Bureau of Safety and Environmental Enforcement (BSEE) director Brian Salerno, appearing before a US House of Representatives' panel, said regulators must ensure that producers operating in the Chukchi and Beaufort seas off the Alaskan coast can seal off a blown out well within the same drilling season.
As Shell prepares to resume drilling in the Chukchi in coming weeks after a three-year hiatus, US regulators are mulling more than 100,000 comments on a proposed rule that would require operators to leave enough time – up to 45 days – to drill a relief well during the same season.
Critics have complained about the costs involved in having drilling equipment available to drill a relief well are onerous. Salerno told the House Natural Resources Committee's Energy and Mineral Resources Subcommittee that producers drilling in the arctic would not have to have a rig sitting idle to comply with the regulation. Instead they could rely on a second rig working in the region, or even another company's rig operating in the vicinity, to comply with the regulation.
Industry trade groups the American Petroleum Institute and the National Ocean Industries Association, together with the US Chamber of Commerce, told BSEE in comments filed last month that "relief wells have historically not been used to regain well control." Instead, technological advances such as capping stacks and seabed isolation devices may represent better solutions for dealing with a blown out well.
To wrest control of the blown-out Macondo well in 2010, BP first installed a capping stack to stop the flow of oil into the US Gulf of Mexico. The company then pumped heavy drilling mud into the well, in a process known as a "static kill." And, eventually, BP sealed off Macondo by completing a relief well.
BP had begun drilling the relief well in early May, just days after the 20 April blowout. But the relief well was not completed until 19 September, 152 days after the blowout.
Salerno told that panel that if an alternative well kill system has been developed that is as effective as a relief well "we have not seen it." But if the technology exists "the arctic is not the place where we want to rely on uncertain technology as a substitute for a relief well."

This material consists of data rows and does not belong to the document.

Simulation summary

* MoVS4 (No. 187), in the TaMoS4 lattice: DFT (PBE) N(E) within ~0.2 eV of EF 0.252 states/eV per atom, spin polarisation near the Fermi level -52.44 %, highest spin magnetic moment among all atomic sites 0.988 Bohr magnetons
* Ge2Mo3C3Sn2 (No. 156): rev-vdW-DF2 N(E) within ~0.2 eV of EF 0.528 states/eV per atom
* Sn4Ni3Au (No. 10): DFT (PBE) N(E) within ~0.2 eV of EF 0.498 states/eV per atom
* Pb4C3Ge (No. 156): rVV10 N(E) within ~0.2 eV of EF 0.317 states/eV per atom
* Zr2TaC3 (No. 139), in the TaZr2N3 lattice: WC N(E) within ~0.2 eV of EF 0.232 states/eV per atom
* Hf2Si3C5 (R3m): r²SCAN+rVV10 N(E) within ~0.2 eV of EF 0.245 states/eV per atom
* Zn2TlAgH6 (No. 123), under 5 GPa: DFT (r2SCAN) N(E) within ~0.2 eV of EF 0.074 states/eV per atom
* TaBiPb2O6 (No. 123): DFT (PBE) N(E) within ~0.2 eV of EF 0.174 states/eV per atom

While subsea shut-in devices have been widely used in the US Gulf, Salerno said he is not aware of data that would indicate they could perform for nine months in ice-covered waters.
Representative Don Young (R-Alaska) challenged the necessity of having equipment to drill a relief well, since well pressures in the Chukchi are known to be low. A "blowout will not occur," he declared.
Salerno conceded the risks of a blowout are low. But he noted: "These things do happen, and they are actual risks."
The US Interior Department estimates the Chukchi and Beaufort planning areas contain about 21.5bn bl of technically recoverable oil and 93.5 Tcf of gas. The proposed rule would not apply to Shell's Chukchi drilling plans, but the regulation was modeled on the requirements imposed on Shell.
Shell still must obtain the necessary letters of authorization from the US Fish and Wildlife Service and drilling permits from BSEE before it can resume work begun in 2012.
The drilling rig Transocean Polar Pioneer, and a flotilla of associated support vessels, left Seattle yesterday and is en route to Alaska. A second drilling rig, the Noble Discoverer, will leave Puget Sound in coming days.
Shell's 2012 arctic drilling program was plagued by a series of mishaps. A containment dome on the Arctic Challenger was damaged during testing. The Noble Discoverer dragged its anchor and nearly ran aground on the Alaska coast later that month, raising concerns about its ability to operate in harsh arctic conditions. Shell opted to move its Kulluk drilling rig through the Gulf of Alaska in December, only to have it run aground on Sitkalidak island after breaking free from its towing vessel during stormy weather.